If you would like to nominate a Green Hero, please contact us.
The year was 1987. In just a few hours on the Quad, members of Students for Environmental Concerns (SECS) got over 2,000 signatures on a petition to encourage campus leaders to start a recycling program at the University of Illinois. Campus leaders agreed it was a good idea, and an advisory task force of students, faculty and staff was given the charge to study what it would take to set up a campus-wide recycling program. After reviewing the task force's 170-page report, campus leaders approved approximately $650,000 to start a recycling program, which was to be set up over a 5-year period. Grants from various state agencies contributed the other resources needed to cover the final $1 million price tag.
Tim Hoss, with a lot of help from students, was able to get a recycling program that serviced over 200 buildings on campus operational in about two years. And since 1989, Tim Hoss, Coordinator of Campus Waste Management, operated a comprehensive recycling program at the University. In 1995, $1.3 million was spent on a material processing addition to the Waste Transfer Station (WTS). When it opened in November 1997, the University's Material Recovery Facility was one of the first state-of-the-art recycling-sorting facilities on a university campus in the nation.
Fast forward to 2010. Everyday two trucks from the WTS collect waste paper, and another truck collects cardboard twice daily from around campus. Recovering recyclable material from the University's waste stream is no small job. The WTS collects waste from thousands of recycling bins and 250 dumpsters. Except for the waste from University Housing (which runs its own program), all waste on campus comes to the WTS. Once back at the recovery facility, all of the material gets sorted: equipment, construction waste, and non-recyclable materials are removed. Recyclable materials such as cardboard, paper, aluminum, and plastics are all sorted out and placed into storage bunkers. Tim is quick to point out that it takes a team of people to get the job done including: 5 drivers, 2 operating engineers, 4 laborers, and 6 workers from the Developmental Services Center in Champaign who help with the sorting.

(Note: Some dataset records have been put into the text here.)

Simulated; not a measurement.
{"formula": "Rb3Y(AsO4)2", "space_group": "P-3m1", "property": "effective masses", "method": {"name": "r²SCAN without spin–orbit coupling or phonons, as the bare bands' conductivity masses, averaged over each edge's carriers at 300 K", "program": "The DFT code and BoltzTraP2 26.3.1", "known_error": "We have no test on bands as narrow as its holes', whose masses depend strongly on the functional, and whose real carriers often hop as small polarons, while in our tests the electrons' masses of 12 semiconductors were 8% off HSE06's."}, "notes": ["A carrier's mass is the harmonic mean over directions.", "The distance to the next band is the least at one k-point, among the states within 0.1 eV of the edge.", "The remaining notes are on the crystal's structure and ground state.", "The gap in r²SCAN is typically 20 to 30% too narrow, by our tests."], "values": {"electron_mass_mₑ": 0.46, "electron_masses_by_direction_mₑ": {"in the ab plane": 0.45, "along c": 0.49}, "electron_density_of_states_mass_mₑ": 0.45, "effective_density_of_conduction_states_at_300_K_per_cm3": 7.7e+18, "conduction_bottom_at": "Γ", "distance_to_the_next_conduction_band_eV": 1.26, "hole_mass_mₑ": 7.9, "hole_masses_by_direction_mₑ": {"in the ab plane": 10, "along c": 5.2}, "hole_density_of_states_mass_mₑ": 9.1, "effective_density_of_valence_states_at_300_K_per_cm3": 6.9e+20, "valence_top_at": "K", "distance_to_the_next_valence_band_eV": 0.0}, "structure": {"cell": {"a": 5.922, "c": 7.964}, "sites": [["Rb", "1a", 0, 0, 0], ["Rb", "2d", "1/3", "2/3", 0.285], ["Y", "1b", 0, 0, 0.5], ["As", "2d", "1/3", "2/3", 0.7408], ["O", "2d", "1/3", "2/3", 0.948], ["O", "6i", 0.1784, 0.8216, 0.6632]], "relaxed_in": "r²SCAN", "starting_structure": "a calculated one, made by putting other elements into a structure from the Materials Project or the Crystallography Open Database and relaxing it with the learned potential PET-OMat"}, "ground_state": {"method": "r²SCAN", "program": "dft", "energy_above_hull_meV_per_atom": 7, "magnetic_order": "none"}, "notes_on_the_results": {"notes": ["The remaining notes are on the crystal's structure and ground state.", "The crystal lies 7 meV per atom above another structure of this formula, one built by analogy with a form of K₃LaAs₂O₈, in space group P2_1/m."]}, "run_times": {"this_property": ["r²SCAN single point with band energies (14 atoms, 36 k-points, bands at 38 k-points): 17 s on 4 vCPUs (Intel Xeon).", "r²SCAN single point with band energies, 4 runs (14 atoms, 36 k-points): from 7 s (bands at 320 k-points) to 20 s (bands at 232 k-points) on 16 vCPUs, summing to 51 s.", "BoltzTraP2, band interpolation and Boltzmann transport (14 atoms, 6 bands, 315 irreducible k-points): 7 s on 4 vCPUs (Intel Xeon).", "Together these used 15 vCPU-minutes."]}}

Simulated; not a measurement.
{"formula": "Sr2Ag4ZnSn3", "space_group": "P-4m2", "property": "electric field gradients and quadrupole couplings", "method": {"name": "r²SCAN", "program": "dft", "known_error": "In our tests on 74 crystals, 83 quadrupole couplings of various elements lay typically 10% from the measured ones, and within 25% four times in five, though small ones can be far off."}, "notes": ["The gradients are for atoms at rest. Vzz is the tensor's principal value of largest size. A coupling is the size of eQVzz/h, for the isotope's tabulated quadrupole moment Q (Stone, IAEA, INDC(NDS)-0833, 2021). A site's number counts its element's sites in the structure's order.", "Spin–orbit coupling is left out, which can move the gradients at and beside Sn. In our tests it moved some heavy elements' by next to nothing, and Bi's in Bi₂Se₃ by over half."], "values": {"sites": {"Sr": {"Vzz_1e21_V_per_m2": 2.04, "asymmetry": 0.01, "isotope": "87Sr", "quadrupole_coupling_size_MHz": 15.1, "highest_NQR_line_MHz": 2.51}, "Ag1": {"Vzz_1e21_V_per_m2": -1.32, "asymmetry": 0.0}, "Ag2": {"Vzz_1e21_V_per_m2": -0.62, "asymmetry": 0.0}, "Ag3": {"Vzz_1e21_V_per_m2": 6.24, "asymmetry": 0.13}, "Zn": {"Vzz_1e21_V_per_m2": 1.79, "asymmetry": 0.0, "Vzz_axis": "along c", "isotope": "67Zn", "quadrupole_coupling_size_MHz": 5.29, "highest_NQR_line_MHz": 1.59}, "Sn1": {"Vzz_1e21_V_per_m2": -6.78, "asymmetry": 0.0}, "Sn2": {"Vzz_1e21_V_per_m2": 3.83, "asymmetry": 0.12}}}, "structure": {"cell": {"a": 4.631, "c": 11.433}, "sites": [["Sr", "2g", 0, 0.5, 0.2479], ["Ag", "1a", 0, 0, 0], ["Ag", "1b", 0.5, 0.5, 0], ["Ag", "2g", 0, 0.5, 0.6266], ["Zn", "1c", 0.5, 0.5, 0.5], ["Sn", "1d", 0, 0, 0.5], ["Sn", "2g", 0, 0.5, 0.8639]], "relaxed_in": "r²SCAN", "starting_structure": "a calculated one from the Alexandria database"}, "ground_state": {"method": "r²SCAN", "program": "dft", "energy_above_hull_meV_per_atom": 49, "magnetic_order": "none"}, "notes_on_the_results": {"notes": ["At Sr, Ag1, Ag2, Ag3, Sn1 and Sn2, a coarser mesh of k-points may change the gradient by up to a quarter, or by 0.04 × 10²¹ V/m² where it is small."]}, "run_times": {"this_property": ["r²SCAN single point with electric field gradients, 2 runs (10 atoms): 13 s (768 k-points) and 29 s (1,620 k-points) on 16 vCPUs (AMD EPYC)."]}}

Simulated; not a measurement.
{"formula": "Rb2USe3S", "space_group": "Immm", "property": "electric field gradients and quadrupole couplings", "method": {"name": "r²SCAN+rVV10", "program": "dft", "known_error": "In our tests on 74 crystals, 83 quadrupole couplings of various elements lay typically 10% from the measured ones, and within 25% four times in five, though small ones can be far off."}, "notes": ["The gradients are for atoms at rest. Vzz is the tensor's principal value of largest size. A coupling is the size of eQVzz/h, for the isotope's tabulated quadrupole moment Q (Stone, IAEA, INDC(NDS)-0833, 2021). A site's number counts its element's sites in the structure's order.", "Spin–orbit coupling is left out, which can move the gradients at and beside U. In our tests it moved some heavy elements' by next to nothing, and Bi's in Bi₂Se₃ by over half.", "The remaining notes are on the crystal's structure and ground state.", "With spin–orbit coupling a gap in r²SCAN+rVV10 is usually too narrow, so it needn't be nearer the real one than the gap without."], "caution": "Some of these results are doubtful; see the notes after them.", "structure": {"cell": {"a": 5.138, "b": 5.391, "c": 17.019}, "sites": [["Rb", "4i", 0, 0, 0.3552], ["U", "2a", 0, 0, 0], ["Se", "2d", 0.5, 0, 0.5], ["Se", "4i", 0, 0, 0.1526], ["S", "2b", 0, 0.5, 0.5]], "relaxed_in": "r²SCAN+rVV10", "starting_structure": "a calculated one from the Alexandria database"}, "values": {"sites": {"Rb": {"Vzz_1e21_V_per_m2": -0.22, "asymmetry": 0.01, "Vzz_axis": "along c (towards a neighbouring Se)", "isotope": "87Rb", "quadrupole_coupling_size_MHz": 0.714, "highest_NQR_line_MHz": 0.357}, "U": {"Vzz_1e21_V_per_m2": null}, "Se1": {"Vzz_1e21_V_per_m2": 3.99, "asymmetry": 0.76}, "Se2": {"Vzz_1e21_V_per_m2": -1.5, "asymmetry": 0.48}, "S": {"Vzz_1e21_V_per_m2": 2.17, "asymmetry": 0.45, "isotope": "33S", "quadrupole_coupling_size_MHz": 3.65, "highest_NQR_line_MHz": 1.88}}}, "ground_state": {"method": "r²SCAN+rVV10", "program": "dft", "energy_above_hull_meV_per_atom": 50, "magnetic_order": "none"}, "notes_on_the_results": {"notes": ["In 10²¹ V/m², Vzz comes out as +15.8 (asymmetry 0.90) at U. That isn't given as a value, since the f shell may be partly filled, and this calculation can't be relied on for which of its orbitals are filled.", "Where the asymmetry is near 1, Vzz's sign and axis say little.", "The remaining notes are on the crystal's structure and ground state.", "In r²SCAN+rVV10, a gap as narrow as this crystal's is often half the real one, or less.", "Spin–orbit coupling takes the ground state's density of states at the Fermi level from 0.00 to 0.06 per eV per atom."]}, "run_times": {"this_property": ["r²SCAN+rVV10 single point with electric field gradients (7 atoms, 200 k-points): 20 s on 4 vCPUs (AMD EPYC)."]}}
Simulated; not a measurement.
{"formula": "HfNbIr2", "space_group": "P4/mmm", "property": "Bader charges", "method": {"name": "r²SCAN, with Bader's analysis of the density", "program": "our DFT code", "known_error": "In our tests on over 100 crystals, our DFT code's and VASP's mean charges of an element differed by 0.01 e in the median, and by about 0.3 e at most, in perchlorates, where our DFT code's match a calculation with all the electrons."}, "notes": ["A Bader charge is not an oxidation state: in a salt it's usually smaller, and in an alloy it also counts how the atoms share the space.", "Our own script averages the atoms' charges, and gives any maximum of the density on a bond between two like atoms of a non-metal or metalloid to those atoms.", "Electrons between the atoms, as in an electride, count as an atom's unless the density has a maximum there.", "The values leave out spin–orbit coupling."], "structure": {"cell": {"a": 2.972, "c": 7.492}, "sites": [["Hf", "1a", 0, 0, 0], ["Nb", "1b", 0, 0, 0.5], ["Ir", "2h", 0.5, 0.5, 0.2498]], "relaxed_in": "r²SCAN", "starting_structure": "a calculated one from the Alexandria database"}, "values": {"mean_charges_e": {"Hf": 1.68, "Nb": 1.27, "Ir": -1.48}, "mean_basin_volumes_Å3": {"Hf": 12.0, "Nb": 13.1, "Ir": 20.6}}, "ground_state": {"method": "r²SCAN", "program": "our DFT code", "energy_above_hull_meV_per_atom": 94, "magnetic_order": "none"}, "run_times": {"this_property": ["Our DFT code, r²SCAN single point with Bader charges (4 atoms, 3,072 k-points): 40 s on 4 vCPUs (Intel Xeon)."]}}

Once sorted, the materials are compressed into large bales and sold. The WTS generated about $500,000 in revenue during fiscal year 2008, and saved the University over $200,000 in landfill costs. In 2008, the WTS recycled: 838 tons of cardboard, 1,236 tons of paper, 21 tons of plastic, 41 tons of aluminum, 625 tons of scrap metal, and 325 tons of pallets. Through these efforts, the University diverted 48.8% of our waste stream from landfills.
Tim retired from the University in January 2010. But he still has great ideas for how the University can continue to lessen its impact on the environment. When asked what he'd like to see happen in future recycling efforts on campus he had two ideas:
1) Start a comprehensive organic waste management program, and
2) Restructure the way that surplus equipment is disposed.
Tim Hoss made a tremendous positive impact while he was here at the University, and so we are happy to recognize him as our first Green Hero. Tim certainly did his part to make our campus a Greener place. And you can too. Consume less. Recycle more.